■ **To do**: List every phrase or sentence that stands inside double quotation marks in the passage on Syrian refugees in Lebanon.
*** Opening of Passage for review ***
She must now care for her brother's children, who were not deported, through an informal job she has at a nearby factory. She works at night to evade checkpoints along her commute.

A sign that reads "The return of the displaced is a right and a duty", is placed along a highway in Jounieh, Lebanon May 23, 2024. (Reuters)

'WRONG & NOT SUSTAINABLE'

Lebanon has deported refugees in the past, and political parties have long insisted parts of Syria are safe enough for large-scale refugee returns.

But in April, the killing of a local Lebanese party official blamed on Syrians touched off a concentrated campaign of anti-refugee sentiment.

Hate speech flourished online, with more than 50% of the online conversation about refugees in Lebanon focused on deporting them and another 20% referring to Syrians as an "existential threat," said Lebanese research firm InflueAnswers.

The tensions have extended to international institutions. Lebanon's foreign minister has pressured UNHCR's representative to rescind a request to halt the new restrictions and lawmakers slammed a one billion euro aid package from the European Union as a "bribe" to keep hosting refugees.
*** Close of Passage for review ***
*** Opening of Dataset records ***
First-principles data

[QSGW] gallium tantalate (GaTaO4) in Cmmm, No. 65, under uniaxial strain of +3% in the [100] direction, other dimensions fixed: theoretical E_g^dir = 4.555 eV
[PET-MAD-S 1.6 (machine-learned potential)] Mg2Sc2Cu3 in R-3m: G_H = 29.43 GPa, E_VRH = 76.03 GPa, second-order elastic constant C11 = 108.8 GPa, second-order elastic constant C12 = 68.14 GPa, second-order elastic constant C13 = 19.18 GPa, second-order elastic constant C33 = 121.1 GPa
[HSE12s] MgScAuCu in F-43m, No. 216: volume per atom = 17.6 Å^3/atom
[HSE06] CsKIn2Pb2 in P4mm, No. 99 (remark: doubtful): density of states N(E) averaged over approximately E_F ± 0.2 eV = 0.106 states/eV per atom
[PET-OMat-S (machine-learned potential)] BaPd2Cu3 in P6/mmm, No. 191: heat of formation = -0.23 eV/atom
[HSE06] Cs2MgPbSe4 in I-42m: min. optical phonon freq. at Γ (imag. as negative) = 38.84 1/cm
[PBEsol] CdGaSbSe in R3m, No. 160 (remark: without LO-TO splitting): highest optical phonon frequency at Γ = 222 1/cm
[HISS] ilmenite-type zinc metatitanate in R-3, No. 148, -1.2% (0001) biaxial strain: theoretical bandgap = 5.54 eV [experiment: unstrained ZnTiO3 (R-3): band gap = 3.06 eV]
[r2SCAN+D4] ZnBiO2I in I4mm, No. 107: theoretical E_g^dir = 2.450 eV
[PBEsol] Lu3Sb2S in P-3m1, on the lattice of Sc3Sb2S: density of states N(E) averaged over approximately E_F ± 0.2 eV = 0.255 states/eV per atom, Drude plasma energy ħω_p averaged over directions = 3.866 eV, unscreened plasma energy in the basal plane = 4.282 eV, c-axis Drude plasma frequency = 2.856 eV, mean ρ_0 × λ over crystal directions = 22.98 10⁻¹⁶ Ω m², ab-plane ρ × λ = 19.01 10⁻¹⁶ Ω m²
[BEEF-vdW] La2Ag2SiGa in P3m1, No. 156: theoretical bandgap = 0.00 eV
[SCAN+rVV10] Sr2Ru4GaGeAs2 in Amm2, No. 38: volume per atom = 18.9 Å^3/atom
[r2SCAN] MoCuAl4 in I4/mmm, on the lattice of TiCuAl4: phonon-limited in-plane resistivity ρ_ab at room temperature = 12.72 μΩ·cm, ρ_ph(300 K) along c = 10.71 μΩ·cm, EPC constant λ = 0.175, electronic MFP λ_e (T = 300 K) = 22.70 nm
[optB86b-vdW] YScIn2N4 in P-42m: volume per atom = 16.0 Å^3/atom
[TM] Ag4CaBi2 in R-3m, No. 166: heat of formation = -0.19 eV/atom
[r2SCAN] Ag2VPO6 in C2/m, No. 12, -1% (010) biaxial strain: cell parameter a = 12.21 Å, lattice parameter b = 6.281 Å, c = 6.269 Å, density = 5.438 g/cm³, mean nearest-neighbour distance = 1.709 Å, shortest V–X distance (X in the first shell) = 1.625 Å [experiment: Ag2VPO6 (C2/m): a = 12.431, b = 6.298, c = 6.3 Å (single crystal, single-crystal X-ray diffraction, on the paper's own axes)]
[r2SCAN] In5P3AsSb in Cm, No. 8, +0.75% (001) biaxial strain: cell parameter a = 14.34 Å, lattice parameter b = 4.328 Å, c = 10.52 Å, density = 5.083 g/cm³, mean nearest-neighbour distance = 2.602 Å, shortest In–X distance (X in the first shell) = 2.566 Å
[PBEsol] La4S2TeSeH4 in C2/m, No. 12 (remark: without LO-TO splitting): highest optical phonon frequency at Γ = 1080 1/cm
[r2SCAN-L] TiMo3C2N2 in I4/mmm: theoretical bandgap = 0.00 eV
[SevenNet-0 (machine-learned potential)] CaTi2Ir3 in P4/mmm, No. 123: volume per atom = 16.9 Å^3/atom
[PBEsol] hexagonal lithium peroxide in P6_3/mmc, No. 194, +2% (11-20) biaxial strain: min. optical phonon freq. at Γ (imag. as negative) = 110.2 1/cm, relative permittivity ε_r (electronic contribution, averaged over directions) = 3.125, n_avg (long-wavelength limit, mean over directions) = 1.768
[PBEsol] ordered Mg0.5Hg0.5S in Pmc2_1, No. 26: polycrystalline transverse sound velocity = 1.803 km/s, θ_D^el = 210.2 K
[r2SCAN+rVV10] MnGaGe in P4/nmm, No. 129, (100) plane strained biaxially by -3.6%, remaining dimensions unchanged: density of states N(E) averaged over approximately E_F ± 0.2 eV = 0.357 states/eV per atom, near-E_F spin polarization = 37.50 %, largest single-site spin moment (m_max) = 2.577 μ_B, E_strained − E_unstrained = 22.17 meV per atom, average of the two in-plane principal stresses (tension taken as positive) = -7.800 GPa [experiment: unstrained MnGaGe (Cu2Sb type, P4/nmm): ordered moment = 1.66 μB (for Mn, M(I) site)]
[HSE06] IGZO (InGaZnO4) in R3m, No. 160, under 10 GPa: theoretical bandgap = 3.26 eV [experiment: InGaZnO4 (R-3m) at ambient pressure: band gap = 3.5 eV (single crystal)]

DFT results

- AlHF2 adsorbed on RhAl(110) exposing both Al and Rh atoms: r²SCAN+rVV10//rev-vdW-DF2 (remark: the same calculation in rev-vdW-DF2 missed its lab check) chemisorption or physisorption energy (negative if bound) -3.03 eV, formation energy relative to Al(s), HF(g) and H2(g) -5.20 eV
- Zr(NMe2)4 adsorbed on bare Ta(110), molecular adsorbate, areal density 0.81 nm⁻²: rev-vdW-DF2 (remark: the same calculation in r2SCAN+rVV10 missed its lab check) E_slab+ads − E_slab − E_ads,free -3.04 eV
- HCl adsorbed on hydroxylated MgO(111), with 13.1 bridging OH per nm², molecular adsorbate, areal density 1.09 nm⁻²: RPBE-D3//r²SCAN+rVV10 (remark: not checked against measurements; at best metastable, as a reacted form is lower in r2SCAN+rVV10) E_slab+ads − E_slab − E_ads,free -0.17 eV
- Cl2/hydroxylated m-HfO2(-111), OH density 2.3 nm⁻² terminal and 2.3 nm⁻² bridging, molecular adsorbate, areal density 0.76 nm⁻²: HSE06-D3//r²SCAN+rVV10 (remark: not checked against measurements) E_slab+ads − E_slab − E_ads,free -0.65 eV
- MoCl4 adsorbed on Mo(110) with an H precoverage of 5.3 nm⁻², lateral cell area: 1.12 nm²: RPBE//rev-vdW-DF2 (remark: the same calculation in rev-vdW-DF2 missed its lab check on clean surfaces; it may split as it lands) chemisorption or physisorption energy (negative if bound) -3.55 eV
- Cl adatom on Si-terminated tetragonal MoSi2(112) at an initial O coverage of 14.5 nm⁻², lateral cell area: 1.24 nm²: optB88-vdW//rev-vdW-DF2 (remark: the same calculation in rev-vdW-DF2 missed its lab check on clean surfaces; the surface itself rearranges; the layer rearranges into a higher form than its reference, and a lower one may exist; the layer has a lower arrangement that the search missed; may include a further rebuilding of the surface) chemisorption or physisorption energy (negative if bound) -3.43 eV, ΔΔE_ads vs. clean surface (positive = weaker binding) 0.34 eV
- SiMe3Cl adsorbed on β-Si3N4(0001) with 6.0 OH and 6.0 NH per nm², molecular adsorbate, areal density 0.67 nm⁻²: RPA@PBEsol//r²SCAN+rVV10 (remark: not checked against measurements; the surface is metastable, as it has a lower form) E_slab+ads − E_slab − E_ads,free -0.32 eV
- benzotriazole adsorbed on 4H-SiC(0001), with one OH on each top Si atom, molecular adsorbate, areal density 1.02 nm⁻²: r²SCAN+rVV10 in VASP (remark: not checked against measurements; an idealized termination) E_slab+ads − E_slab − E_ads,free -0.75 eV
- SbH3 adsorbed on the bare (111) facet of Cu, molecular adsorbate, areal density 1.14 nm⁻²: RPBE (remark: the same calculation in r2SCAN+rVV10 missed its lab check; at best metastable, as a reacted form is lower in r2SCAN+rVV10) E_slab+ads − E_slab − E_ads,free -0.19 eV
- SiMe3(NMe2) adsorbed on W(110), with half a layer of O in threefold hollows (2×1), coverage 0.88 per nm², intact: vdW-DF2 (remark: not checked against measurements) E_slab+ads − E_slab − E_ads,free -0.69 eV
- 2,2,6,6-tetramethyl-3,5-heptanedione (enol) adsorbed on amorphous SiO2 with 4.1 Si-CH3 per nm², coverage 0.34 per nm², intact: RPBE-D3//r²SCAN+rVV10 (remark: not checked against measurements; one small patch, and a learned potential made the glass; at best metastable, as a reacted form is lower in r2SCAN+rVV10) E_slab+ads − E_slab − E_ads,free -0.70 eV
- Hf(NEtMe)4 adsorbed on fluorinated wurtzite ZnO(10-10), with 11.9 F per nm², molecular adsorbate, areal density 0.50 nm⁻²: RPBE-D3//r²SCAN+rVV10 (remark: not checked against measurements; the surface is metastable, as it has a lower form; a bond of the surface opens) E_slab+ads − E_slab − E_ads,free -2.39 eV
- PH3 on the bare Cu2O(111) surface, molecular adsorbate, areal density 0.81 nm⁻²: ωB97M-V//r²SCAN+rVV10 (remark: not checked against measurements; distant slab atoms move, so it may depend on the cell's size; the surface is metastable, as it has a lower form) E_slab+ads − E_slab − E_ads,free -1.64 eV
- SiH4 adsorbed on the hydroxylated (0001) surface of α-Al2O3, with 15.3 bridging OH groups per nm², molecular adsorbate, areal density 0.73 nm⁻²: ωB97M-V//r²SCAN+rVV10 (remark: not checked against measurements) E_slab+ads − E_slab − E_ads,free -0.34 eV
- N2O adsorbed on Si(110), with one H on each top Si atom, coverage 0.80 per nm², intact: r²SCAN+rVV10 (remark: not checked against measurements; at best metastable, as a reacted form is lower in r2SCAN+rVV10) E_slab+ads − E_slab − E_ads,free -0.15 eV
- HI adsorbed on the Al-terminated Al3Ta(110) surface: r²SCAN+rVV10//rev-vdW-DF2 (remark: the same calculation in rev-vdW-DF2 missed its lab check; some starts fell apart, so it may be short-lived) chemisorption or physisorption energy (negative if bound) -0.31 eV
*** Close of Dataset records ***
■ **Exercise answer**: The double quotation marks enclose "The return of the displaced is a right and a duty", "existential threat" and "bribe".